“God has not been trying an experiment on my faith or love in order to find out their quality. He knew it already. It was I who didn’t. In this trial He makes us occupy the dock, the witness box, and the bench all at once. He always knew that my temple was a house of cards. His only way of making me realize the fact was to knock it down.” -CS Lewis
Just saw this quote while I’m digging into all of me to wrap up this manuscript and man. This hit. (Yep. My book comes out in six weeks and I’m still rewriting because, well, I’m me and it didn’t feel done yet. #stressfordays). This quote could easily be the foundation of everything God’s done in my life, specifically through Chasing Dandelions.
I woke up from a nightmare last spring where I’d had to watch the man I felt I was half in love with find someone. I’d woken up from the dream fighting feelings of anger and jealousy. “Please God don’t make me watch him find someone else,” I’d prayed, desperately. “Please don’t let him introduce me to someone or me introduce him to someone. Please, please be fair to me, God. Not again.” That was by far my worst fear, nearly two months after having shared my feelings with him. I was anything but over it.
The lies I was telling myself?
“If you could’ve been more mature, he would’ve fallen for you.”
“If you could’ve been skinnier, he would’ve fallen for you.”
“If it had been (fill in the blank) going for him, she would’ve won him because she’s pretty and skinny and smart.”
“If you were less emotional, more sportsy, more domestic, you would’ve been able to win him over.”
I was so steeped in lies that they were all I could see of myself and it was exhausting, trying to anticipate why someone wouldn’t want me when, as my best friend would explain over and over again, there were multiple variables and no way to know what he had possibly been thinking. I would just mumble under my breath that she didn’t understand and resort back to my standard, “Well if it had been you he would’ve said yes because you’re gorgeous.”
And she would calmly say, “Mandie. That’s not true.”
Rinse and repeat, folks. I was a lot of fun at parties. Half of the battle of knowing your worth is having someone in your corner who knows your worth and repeats it to you when you can’t do that for yourself.
Over the course of the summer every time I had to interact with someone who was gorgeous and seemed down-to-earth and logical, rather than the antsy, cellulite-filled, anxiety-ridden woman I saw in the mirror every day, I’d sit and begin to spiral into, “See? She’s this and that and this and I’m no one. No one’s ever going to want me because this, this, and this.”

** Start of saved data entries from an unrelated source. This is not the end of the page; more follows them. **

Crystal record: AlPd2Ga (Cmcm)

AlPd2Ga was built from MgPd2Ga (Cmcm) by replacing Mg by Al.

Method
Structure relaxed by r2SCAN in a DFT program. Relaxed separately: the hybrid HSE06 and PBEsol.

Computing times, on virtual CPUs of a shared AMD EPYC server
Method | k-points | One run
r2SCAN | 8×8×9 | 94 s on 1 CPU
PBEsol | 8×8×9 | 60 s on 1 CPU
r2SCAN+SOC | 8×8×9 | 2 min on 2 CPUs
HSE06 | 7×7×7 | 73 s on 6 CPUs
HSEsol | 7×7×7 | 71 s on 6 CPUs
One run is the wall time to compute the 8-atom cell from scratch, at fixed geometry with those k-points, plus any analysis of its bands, orbitals and charges, which differs between methods.

The resistivity is only the part that phonons cause in a perfect, ordered crystal, by the Boltzmann equation with harmonic phonons and no thermal expansion. In tests, half of 74 compounds measured 1.1 to 2 times r2SCAN's value, or 1.2 to 2.1 times PBEsol's, in part from their defects. A quarter measured more, carbides often several times as much, and a few about a third less than was computed. The mean over directions is the inverse of the mean conductivity, and is near a polycrystal's value. HSE06 tends to make a metal's bands too wide and its moments too large, so a GGA is often nearer to measurement.

Properties
Property | r2SCAN | HSE06 | PBEsol
Formation energy (eV/atom) | −0.725 | −0.894 | −0.744
Volume per atom (Å³) | 14.33 | 14.37 | 14.19
Resistivity from phonons at 300 K (mean over directions), in μΩ cm | 13.1 | n/a | 15.8
Bulk modulus (GPa) | n/a | n/a | 165

It has no band gap in r2SCAN. It has none in HSE06 or HSEsol either.

Stability
At 0 K, r2SCAN finds no imaginary vibration in a supercell of 96 atoms.

Structure
The crystal is orthorhombic (Cmcm). Its primitive cell in JSON:
{"lattice_angstrom": [[3.0541, -4.3273, 0.0], [3.0541, 4.3273, 0.0], [0.0, 0.0, 4.3367]], "species": ["Al", "Al", "Ga", "Ga", "Pd", "Pd", "Pd", "Pd"], "fractional": [[0.8757, 0.1243, 0.75], [0.1243, 0.8757, 0.25], [0.372, 0.628, 0.75], [0.628, 0.372, 0.25], [0.875, 0.6275, 0.75], [0.125, 0.3725, 0.25], [0.6275, 0.875, 0.25], [0.3725, 0.125, 0.75]]}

But one night while I was feeling like a troll and having to interact with a bunch of other women at a graduation party, I chose to try connecting instead. Instead of writing a narrative for her, I chose to ask questions to get to know her better. And instead of comparing myself to her all night, I noticed that she was a little awkward too–she was even a little bit nervous–and I started seeing what we had in common, over what I felt I was lacking.
That was good practice because in the next few months following that graduation party my worst fear from the spring came to fruition and I had to face it head-on.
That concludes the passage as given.